The Getty Center
February 27–May 27, 2018
Paper Promises traces mid-nineteenth-century experimentation with and exploitation of photography on paper. Rare photographs and negatives are featured alongside iconic images from the formative years of photography in the United States. The exhibition demonstrates the importance of photographic reproduction in shaping and circulating perceptions of America and its people during a critical period of political tension and territorial expansion.
February 27–May 27, 2018
Interaction with paper plays an integral role in the practice of many photographers working today. Some create paper models with images gleaned from current events, popular magazines, or the internet for the express purpose of photographing them. Others cut, layer, fold, and/or assemble representational photographs to introduce tactile or narrative elements. The exhibition features works by Thomas Demand, Christiane Feser, Daniel Gordon, Soo Kim, Matt Lipps, and Christopher Russell.
Rembrandt and the Inspiration of India
March 13–June 24, 2018
One of the most intriguing series in Rembrandt's oeuvre comprises his drawings made in the style of artists serving the Mughal court in India. Juxtaposing Rembrandt's depictions of Mughal rulers and courtiers with Indian paintings and drawings of similar compositions, this exhibition reveals how contact with Mughal art inspired Rembrandt to draw in an entirely different, refined style prompted by his curiosity for a foreign culture.
Beyond the Nile: Egypt and the Classical World
March 27–September 9, 2018
This major exhibition explores the artistic interplay between the three great cultures of Egypt, Greece, and Rome from about 2000 BC to AD 300. Highlights include finely crafted vessels sent by Egypt’s pharaohs to Crete and Mycenae, Egyptian statues that served as inspiration for the first Greek sculptors, striking portraits blending Egyptian and classical styles, and luxurious objects made for wealthy Romans obsessed with all things Egyptian.
Pathways to Paradise: Medieval India and Europe
May 1–August 5, 2018
The pages of medieval manuscripts reveal a dynamically interconnected world filled with real and imagined ideas about foreign peoples and places. Buddhists, Muslims, and Christians living across Europe and Asia conceived paradise as a place of perfect harmony, but the path for locating such a site or achieving this state of mind varied between these religions. By exploring the terrestrial and celestial realms, this exhibition highlights the spiritual motivations for creating and owning portable and devotional artworks.
In Focus: Expressions
May 22–October 7, 2018
The human face has been the subject of fascination for photographers since the medium’s inception. This exhibition includes posed portraits, physiognomic studies, anonymous snapshots, and unsuspecting countenances caught by the camera’s eye, offering a close-up look at the range of human stories that facial expressions—and photographs—can tell.

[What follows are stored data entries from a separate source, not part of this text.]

Relaxed point defects in Ti8ON4 (P-4m2)

Each is one defect in a periodic cell, named by the atoms that it adds and removes. Nearby atoms may have rearranged, and its site needn't be the most stable one. Unless it was free, the lattice is the bulk crystal's, which may come from another functional.

One interstitial He atom (HeN8O2Ti16), relaxed in r2SCAN with the lattice free:
27
Lattice="4.1674 -4.2371 0.0046 -8.3353 -0.0008 -0.0094 20.829 0.0018 -8.5675" pbc="T T T"
O 16.685 -4.163 -8.488
O 20.875 -4.162 -8.501
Ti 16.623 -2.038 -8.433
Ti 20.79 -2.049 -8.429
He 17.964 -4.161 -6.626
Ti 12.595 -4.163 -6.36
Ti 16.211 -4.163 -6.375
N 16.698 -2.064 -6.383
N 12.531 -2.024 -6.388
Ti 10.439 -2.096 -6.283
Ti 14.606 -1.992 -6.279
Ti 8.326 -2.05 -4.367
Ti 12.494 -2.039 -4.363
N 8.331 -4.164 -4.26
N 12.526 -4.163 -4.232
N 10.407 -2.067 -4.221
N 6.239 -2.022 -4.226
Ti 6.251 -4.164 -4.097
Ti 10.44 -4.163 -4.06
N 2.078 -4.164 -2.114
Ti 4.162 -4.163 -2.087
N 6.243 -4.164 -2.093
Ti 8.338 -4.164 -2.081
Ti 2.089 -2.045 -2.149
Ti 6.259 -2.045 -2.143
Ti -2.031 -4.165 -0.116
Ti 2.088 -4.163 -0.116

One Ti vacancy (N20O5Ti39), relaxed in r2SCAN:
64
Lattice="4.1902 -8.3803 0 8.3803 4.1902 0 0 4.1902 8.52" pbc="T T T"
O 4.19 -4.164 0.013
O 8.381 -4.191 0.001
O 8.379 4.167 0.014
Ti 4.177 -2.076 0.084
Ti 8.413 -2.106 0.121
Ti 4.156 2.104 0.129
Ti 8.396 2.079 0.082
N 4.192 -6.281 2.145
Ti 4.189 -4.215 2.097
Ti 8.38 -4.194 2.122
N 4.185 -2.102 2.115
N 8.387 -2.101 2.128
Ti 4.155 0.002 2.11
Ti 8.414 -0.004 2.115
N 4.185 2.097 2.138
N 8.381 2.104 2.112
Ti 8.388 4.222 2.106
Ti 6.245 -6.269 2.184
Ti 2.092 -2.098 2.18
Ti 6.282 -2.08 2.174
Ti 10.52 -2.11 2.179
Ti 6.286 2.084 2.181
Ti 4.19 -2.087 4.121
Ti 8.392 -2.093 4.12
Ti 4.188 2.088 4.132
Ti 8.37 2.086 4.118
Ti 4.191 -6.278 4.18
N 6.292 -2.093 4.238
N 8.385 -0.001 4.248
N 10.467 2.097 4.242
N 8.379 4.195 4.246
N 4.191 -4.183 4.257
N 10.484 -2.096 4.258
N 4.18 -0.009 4.263
N 2.092 2.099 4.268
N 6.284 2.095 4.256
N 4.193 4.189 4.256
Ti 6.278 -4.198 4.399
Ti 2.093 0.014 4.403
Ti 6.277 0.005 4.392
Ti 10.488 -0.009 4.399
Ti 6.289 4.192 4.4
Ti 6.379 -2.09 6.286
Ti 10.513 -2.085 6.345
Ti 6.259 2.083 6.34
Ti 10.371 2.092 6.287
N 6.276 -4.165 6.401
Ti 4.191 -4.116 6.435
Ti 4.19 -0.065 6.439
N 2.106 -0.024 6.401
N 6.275 -0.022 6.397
Ti 8.38 -0.004 6.397
N 10.485 0.024 6.405
Ti 2.088 2.097 6.354
Ti 4.189 4.195 6.393
N 6.283 4.188 6.4
Ti 8.38 4.187 6.393
Ti 2.144 -0.058 8.416
Ti 6.244 -0.042 8.421
Ti 10.518 0.039 8.429
Ti 6.285 4.189 8.427
Ti 2.043 4.257 8.416
O 4.172 4.208 8.513
O 8.396 4.175 8.515

One N vacancy (N19O5Ti40), relaxed in r2SCAN:
64
Lattice="4.1902 -8.3803 0 8.3803 4.1902 0 0 4.1902 8.52" pbc="T T T"
O 8.363 -4.213 0
Ti 4.184 -6.278 0.096
Ti 4.195 -2.094 0.115
Ti 8.382 -2.121 0.113
O 8.387 0.007 0.056
Ti 4.195 2.083 0.115
Ti 8.378 2.123 0.102
Ti 8.378 4.195 1.977
N 4.187 -6.295 2.12
Ti 4.177 -4.2 2.113
Ti 8.346 -4.195 2.115
N 4.186 -2.1 2.129
N 8.383 -2.09 2.134
Ti 4.231 0.001 2.115
Ti 8.391 0.013 2.127
N 4.193 2.092 2.134
N 8.381 2.112 2.129
Ti 10.482 -2.172 2.199
Ti 6.286 -2.107 2.199
Ti 2.083 -2.008 2.2
Ti 2.084 2.017 2.191
Ti 6.298 2.178 2.202
Ti 4.186 -6.245 4.116
Ti 4.175 -2.09 4.124
Ti 8.395 -2.103 4.131
Ti 4.192 2.095 4.129
Ti 8.383 2.058 4.125
N 4.188 -4.193 4.241
N 6.285 -2.096 4.259
N 10.492 -2.111 4.256
N 4.189 -0.001 4.275
N 8.379 0.003 4.252
N 2.08 2.078 4.258
N 6.301 2.111 4.267
N 10.458 2.113 4.258
N 4.194 4.188 4.275
Ti 6.285 -4.206 4.384
Ti 2.137 0.007 4.403
Ti 6.288 0.014 4.397
Ti 10.471 0.001 4.384
Ti 6.243 4.185 4.404
Ti 6.287 -2.098 6.319
Ti 2.028 2.088 6.319
Ti 6.365 2.105 6.33
Ti 10.386 2.107 6.32
Ti 6.357 6.275 6.318
Ti 4.187 -4.153 6.387
N 2.082 0.002 6.397
Ti 4.178 0.009 6.409
N 6.276 0 6.393
Ti 8.378 -0.041 6.401
N 10.473 0.001 6.381
N 2.101 4.186 6.384
Ti 4.205 4.18 6.408
N 6.302 4.191 6.4
Ti 8.382 4.196 6.545
Ti 2.09 0.003 8.419
Ti 6.274 -0.007 8.411
Ti 10.45 -0.005 8.401
Ti 2.12 4.2 8.406
Ti 6.301 4.194 8.425
O 4.186 -4.17 8.465
O 4.176 0.005 8.519
O 4.215 4.186 8.517

Relaxed structures: Pb2NbZrO6

In Pb2NbZrO6, every Pb atom was replaced by Sr or Ba. Each began in the structure of Pb2NbZrO6, and the atoms and the lattice relaxed within its symmetry.

Ba2NbZrO6 (P4/mmm), held on the lattice of Pb2NbZrO6, relaxed in PBE (VASP):
{"group": "P4/mmm", "cell": {"a": 4.136, "c": 8.278}, "sites": [["Ba", "2g", 0, 0, 0.2481], ["Nb", "1c", 0.5, 0.5, 0], ["O", "2e", 0, 0.5, 0.5], ["O", "2f", 0, 0.5, 0], ["O", "2h", 0.5, 0.5, 0.2443], ["Zr", "1d", 0.5, 0.5, 0.5]]}

Relaxed structures: Al4C2Si

The outermost plane of Si on both faces of a (11-20) film of Al4C2Si was replaced by Ge or Sn. The film has 28 atoms in its cell. They relaxed, at the in-plane lattice that an earlier step gave it.

A (11-20) film of Al4C2Si, about 7 Å thick (on the ordered crystal's own axes), relaxed in PBE:
28
Lattice="9.368 0.0012 0 -1.3494 6.0069 0 0 0 18.3329" pbc="T T F"
Si -0.675 3.003 5.976
Al 1.144 1.475 6.5
Al 6.874 4.533 6.5
C 3.035 1.812 6.659
C 4.984 4.196 6.659
Al 4.976 2.221 6.779
Al 3.042 3.787 6.779
Al 7.667 1.835 8.019
Al 0.352 4.173 8.019
Si 0 0 8.175
C 5.763 1.235 8.278
C 2.255 4.773 8.278
Al 3.416 0.761 8.352
Al 4.603 5.247 8.352
Al 5.277 2.244 9.981
Al 2.741 3.764 9.981
C 2.93 1.77 10.054
C 5.088 4.238 10.054
Si -0.675 3.003 10.158
Al 1.026 1.17 10.314
Al 6.992 4.838 10.314
Al 3.717 0.783 11.554
Al 4.302 5.225 11.554
C 5.659 1.193 11.674
C 2.36 4.815 11.674
Al 7.549 1.53 11.832
Al 0.47 4.478 11.832
Si 0 0 12.357

A (11-20) film of Al4C2Si, about 7 Å thick (on the ordered crystal's own axes), with Ge for the outermost Si, relaxed in PBE:
28
Lattice="9.368 0.0012 0 -1.3494 6.0069 0 0 0 19.3762" pbc="T T F"
Ge -0.675 3.003 6.385
Al 1.149 1.468 7.041
Al 6.87 4.54 7.041
C 3.038 1.81 7.18
C 4.98 4.198 7.18
Al 4.979 2.223 7.295
Al 3.039 3.785 7.295
Al 7.659 1.835 8.525
Al 0.36 4.173 8.525
Si 0 0 8.717
C 5.756 1.234 8.8
C 2.263 4.774 8.8
Al 3.428 0.762 8.873
Al 4.59 5.246 8.873
Al 5.265 2.242 10.503
Al 2.753 3.766 10.503
C 2.937 1.77 10.576
C 5.081 4.238 10.576
Si -0.675 3.003 10.659
Al 1.034 1.17 10.851
Al 6.984 4.838 10.851
Al 3.714 0.781 12.081
Al 4.305 5.227 12.081
C 5.655 1.195 12.197
C 2.363 4.813 12.197
Al 7.544 1.536 12.335
Al 0.474 4.472 12.335
Ge 0 0 12.991

A (11-20) film of Al4C2Si, about 7 Å thick (on the ordered crystal's own axes), with Sn for the outermost Si, relaxed in PBE:
28
Lattice="9.368 0.0012 0 -1.3494 6.0069 0 0 0 19.3762" pbc="T T F"
Sn -0.675 3.003 6.077
Al 1.217 1.39 7.02
Al 6.801 4.618 7.02
C 3.081 1.787 7.171
C 4.937 4.221 7.171
Al 5.006 2.245 7.293
Al 3.012 3.763 7.293
Al 7.647 1.845 8.519
Al 0.372 4.163 8.519
Si 0 0 8.727
C 5.75 1.244 8.813
C 2.268 4.764 8.813
Al 3.458 0.758 8.869
Al 4.561 5.25 8.869
Al 5.235 2.247 10.508
Al 2.783 3.761 10.508
C 2.943 1.761 10.563
Si -0.675 3.003 10.65
C 5.075 4.247 10.563
Al 1.047 1.159 10.857
Al 6.972 4.849 10.857
Al 3.687 0.759 12.083
Al 4.332 5.249 12.083
C 5.612 1.217 12.205
C 2.407 4.791 12.205
Al 7.476 1.615 12.356
Al 0.543 4.393 12.356
Sn 0 0 13.299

Icons of Style: A Century of Fashion Photography, 1911–2011
June 26–October 21, 2018
This exhibition surveys the rich and varied history of modern fashion photography, exploring the ways in which photographers whose careers have been closely associated with the industry have shaped evolving notions of style and beauty. Drawn from the Getty Museum's permanent collection and supplemented by loans from private and public sources, Icons of Style features more than two hundred photographs presented alongside a selection of costumes, illustrations, magazine covers, videos, and advertisements.
The Getty Villa
Plato in L.A.: Contemporary Artists' Visions
April 18–September 3, 2018
Plato is one of the founding figures of Western civilization. His legacy encompasses ethics, politics, theology, and poetics. In this exhibition at the Getty Villa, a museum exploring classical art and culture, some of today's most celebrated artists consider Plato's impact on the contemporary world. In the form of sculptures, paintings, drawings, and large-scale installations, they respond to his contribution to philosophy—from defining the ideal to understanding the human condition—while fostering the ultimate Platonic experience: contemplation.
Palmyra: Loss and Remembrance
April 18, 2018–May 27, 2019
Between the first and third centuries AD, the inhabitants of Palmyra, an ancient Syrian caravan city at the crossroads between the Roman and the Parthian empires, embellished their tombs with distinctive funerary portraits. These vivid likenesses of finely dressed men, women and children, often accompanied by inscriptions naming local families, illuminate cultural exchanges taking place in the eastern Mediterranean. This installation presents sculpture from the collections of the Ny Carlsberg Glyptotek in Copenhagen on long-term loan to the Getty alongside historical engravings and photographs from the Getty Research Institute.